Document extract |
>>>

If that mortgage meets the purchase criteria of an investor with 
which the creditor has an agreement to sell loans after 
consummation, then the loan does not meet the definition of a 
qualified mortgage under Sec.  1026.43(e)(5). However, if the 
investor meets the requirements of Sec.  1026.43(e)(5)(i)(D), the 
mortgage will be a qualified mortgage if all other applicable 
criteria also are satisfied.
    4. Creditor qualifications. To be eligible to make qualified 
mortgages under Sec.  1026.43(e)(5), a creditor must satisfy the 
requirements stated in Sec.  1026.35(b)(2)(iii)(B) and (C). Section 
1026.35(b)(2)(iii)(B) requires that, during the preceding calendar 
year, the creditor and its affiliates together originated 500 or 
fewer first-lien covered transactions. Section 1026.35(b)(2)(iii)(C) 
requires that, as of the end of the preceding calendar year, the 
creditor had total assets of less than $2 billion, adjusted annually 
by the Bureau for inflation.

<<<

According to the text on qualified mortgages above, what does Section 1026.35(b)(2)(iii)(B) require of a creditor and its affiliates?

Dataset excerpts |

>>>

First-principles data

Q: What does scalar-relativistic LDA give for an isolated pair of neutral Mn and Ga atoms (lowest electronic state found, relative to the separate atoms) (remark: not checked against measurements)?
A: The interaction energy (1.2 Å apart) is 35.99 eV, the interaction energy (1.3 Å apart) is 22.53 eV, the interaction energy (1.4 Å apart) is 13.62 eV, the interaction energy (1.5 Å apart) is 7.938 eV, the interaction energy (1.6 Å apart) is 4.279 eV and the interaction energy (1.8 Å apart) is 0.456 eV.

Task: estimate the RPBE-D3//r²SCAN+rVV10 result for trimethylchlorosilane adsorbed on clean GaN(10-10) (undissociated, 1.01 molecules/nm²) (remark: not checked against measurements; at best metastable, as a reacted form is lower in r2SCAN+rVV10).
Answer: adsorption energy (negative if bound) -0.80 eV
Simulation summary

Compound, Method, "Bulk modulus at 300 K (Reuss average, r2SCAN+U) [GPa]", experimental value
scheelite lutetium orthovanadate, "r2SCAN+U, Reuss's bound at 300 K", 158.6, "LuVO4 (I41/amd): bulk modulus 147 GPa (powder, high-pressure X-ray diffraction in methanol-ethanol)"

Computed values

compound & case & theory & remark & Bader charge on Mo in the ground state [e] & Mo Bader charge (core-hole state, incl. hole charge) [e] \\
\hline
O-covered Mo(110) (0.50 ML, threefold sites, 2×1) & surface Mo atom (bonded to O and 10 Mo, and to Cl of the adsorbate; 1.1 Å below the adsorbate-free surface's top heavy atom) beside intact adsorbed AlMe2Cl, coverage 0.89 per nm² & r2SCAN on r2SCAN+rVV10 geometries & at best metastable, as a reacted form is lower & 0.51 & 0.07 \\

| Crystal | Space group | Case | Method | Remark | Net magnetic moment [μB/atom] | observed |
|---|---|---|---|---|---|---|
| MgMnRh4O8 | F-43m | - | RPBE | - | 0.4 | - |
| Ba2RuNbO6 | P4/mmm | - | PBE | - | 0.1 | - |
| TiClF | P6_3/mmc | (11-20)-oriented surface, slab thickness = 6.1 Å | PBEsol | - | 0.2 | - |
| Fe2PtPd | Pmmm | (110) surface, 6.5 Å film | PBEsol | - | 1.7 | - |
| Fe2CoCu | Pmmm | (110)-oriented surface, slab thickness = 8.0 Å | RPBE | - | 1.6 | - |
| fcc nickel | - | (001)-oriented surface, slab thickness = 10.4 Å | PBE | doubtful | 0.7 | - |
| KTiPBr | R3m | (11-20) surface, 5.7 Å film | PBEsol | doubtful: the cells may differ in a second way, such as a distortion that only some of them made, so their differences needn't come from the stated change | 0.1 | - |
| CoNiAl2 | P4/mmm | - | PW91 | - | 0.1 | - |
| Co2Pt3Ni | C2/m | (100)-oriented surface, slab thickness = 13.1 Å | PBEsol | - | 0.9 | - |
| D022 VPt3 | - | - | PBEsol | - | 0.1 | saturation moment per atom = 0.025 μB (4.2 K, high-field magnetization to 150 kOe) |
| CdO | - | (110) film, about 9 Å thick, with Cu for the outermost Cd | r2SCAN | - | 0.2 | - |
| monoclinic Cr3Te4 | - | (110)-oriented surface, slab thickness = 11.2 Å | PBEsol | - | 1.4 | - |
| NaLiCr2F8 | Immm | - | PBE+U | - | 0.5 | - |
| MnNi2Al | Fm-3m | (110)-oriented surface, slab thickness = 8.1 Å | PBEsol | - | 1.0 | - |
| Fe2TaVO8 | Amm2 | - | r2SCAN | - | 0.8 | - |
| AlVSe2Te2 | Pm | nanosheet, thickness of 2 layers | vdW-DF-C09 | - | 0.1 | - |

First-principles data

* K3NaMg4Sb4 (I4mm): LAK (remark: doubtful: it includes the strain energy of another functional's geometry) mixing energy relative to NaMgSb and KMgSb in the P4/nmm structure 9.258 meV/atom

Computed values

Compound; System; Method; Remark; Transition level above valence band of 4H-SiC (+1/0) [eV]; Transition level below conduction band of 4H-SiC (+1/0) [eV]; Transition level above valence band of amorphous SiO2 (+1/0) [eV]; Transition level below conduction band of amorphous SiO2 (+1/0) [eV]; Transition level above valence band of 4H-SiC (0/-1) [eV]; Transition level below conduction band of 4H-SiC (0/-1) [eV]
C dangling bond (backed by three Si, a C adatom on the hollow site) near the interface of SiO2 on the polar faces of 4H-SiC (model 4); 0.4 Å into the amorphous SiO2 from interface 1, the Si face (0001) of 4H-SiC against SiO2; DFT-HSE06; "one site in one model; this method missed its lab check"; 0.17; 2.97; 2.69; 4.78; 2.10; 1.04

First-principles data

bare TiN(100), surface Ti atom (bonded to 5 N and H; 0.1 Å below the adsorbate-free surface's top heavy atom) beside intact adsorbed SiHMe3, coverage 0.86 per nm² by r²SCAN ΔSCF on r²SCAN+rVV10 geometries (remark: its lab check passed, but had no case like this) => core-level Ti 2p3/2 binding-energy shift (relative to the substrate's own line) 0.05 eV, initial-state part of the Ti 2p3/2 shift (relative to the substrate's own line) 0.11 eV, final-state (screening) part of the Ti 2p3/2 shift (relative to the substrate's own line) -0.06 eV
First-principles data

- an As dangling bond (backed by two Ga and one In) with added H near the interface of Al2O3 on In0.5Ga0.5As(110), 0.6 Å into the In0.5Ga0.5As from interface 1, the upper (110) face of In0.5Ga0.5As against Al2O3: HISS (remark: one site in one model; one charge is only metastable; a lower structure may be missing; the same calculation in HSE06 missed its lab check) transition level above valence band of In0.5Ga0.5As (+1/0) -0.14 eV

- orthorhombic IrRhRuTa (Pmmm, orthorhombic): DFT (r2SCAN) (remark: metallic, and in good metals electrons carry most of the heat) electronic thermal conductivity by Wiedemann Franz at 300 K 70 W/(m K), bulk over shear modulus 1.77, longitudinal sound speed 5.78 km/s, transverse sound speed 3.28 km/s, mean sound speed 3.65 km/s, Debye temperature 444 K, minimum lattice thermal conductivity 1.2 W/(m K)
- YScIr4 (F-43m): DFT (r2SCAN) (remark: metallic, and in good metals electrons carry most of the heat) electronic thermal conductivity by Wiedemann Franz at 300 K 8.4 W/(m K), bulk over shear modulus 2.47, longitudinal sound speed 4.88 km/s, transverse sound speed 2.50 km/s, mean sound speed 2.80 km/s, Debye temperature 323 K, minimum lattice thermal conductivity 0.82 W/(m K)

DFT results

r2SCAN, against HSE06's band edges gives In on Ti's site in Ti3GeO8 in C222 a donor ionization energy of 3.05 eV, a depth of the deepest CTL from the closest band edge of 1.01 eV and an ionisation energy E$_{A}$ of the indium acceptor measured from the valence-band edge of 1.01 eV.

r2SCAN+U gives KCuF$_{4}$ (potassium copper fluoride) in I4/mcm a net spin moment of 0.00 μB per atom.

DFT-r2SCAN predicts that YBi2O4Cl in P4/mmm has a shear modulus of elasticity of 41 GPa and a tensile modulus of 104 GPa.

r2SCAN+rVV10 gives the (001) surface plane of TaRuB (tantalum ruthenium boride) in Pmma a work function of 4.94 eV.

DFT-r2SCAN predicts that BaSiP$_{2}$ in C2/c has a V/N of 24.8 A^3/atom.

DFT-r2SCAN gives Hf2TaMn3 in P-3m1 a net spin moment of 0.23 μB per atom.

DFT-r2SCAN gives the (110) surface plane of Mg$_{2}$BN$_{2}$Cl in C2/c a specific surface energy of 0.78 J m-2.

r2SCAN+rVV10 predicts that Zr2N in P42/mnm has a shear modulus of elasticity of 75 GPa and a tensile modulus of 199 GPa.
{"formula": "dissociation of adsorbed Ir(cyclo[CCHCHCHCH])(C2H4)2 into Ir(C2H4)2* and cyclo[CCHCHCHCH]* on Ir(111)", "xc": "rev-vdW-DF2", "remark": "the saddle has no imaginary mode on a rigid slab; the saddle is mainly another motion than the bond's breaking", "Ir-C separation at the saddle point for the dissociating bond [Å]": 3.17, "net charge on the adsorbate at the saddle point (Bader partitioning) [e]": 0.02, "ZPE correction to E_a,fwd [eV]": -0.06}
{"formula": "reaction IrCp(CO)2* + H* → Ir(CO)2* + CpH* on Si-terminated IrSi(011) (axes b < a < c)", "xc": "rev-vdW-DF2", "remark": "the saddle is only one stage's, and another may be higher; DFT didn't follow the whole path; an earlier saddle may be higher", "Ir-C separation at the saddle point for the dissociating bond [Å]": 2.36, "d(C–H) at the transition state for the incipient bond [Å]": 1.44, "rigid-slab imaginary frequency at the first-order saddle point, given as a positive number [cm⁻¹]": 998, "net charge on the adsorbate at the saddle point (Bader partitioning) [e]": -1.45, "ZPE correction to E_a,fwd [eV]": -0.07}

<<<

Task output |
The creditor and its affiliates together must have originated 500 or fewer first-lien covered transactions during the preceding calendar year.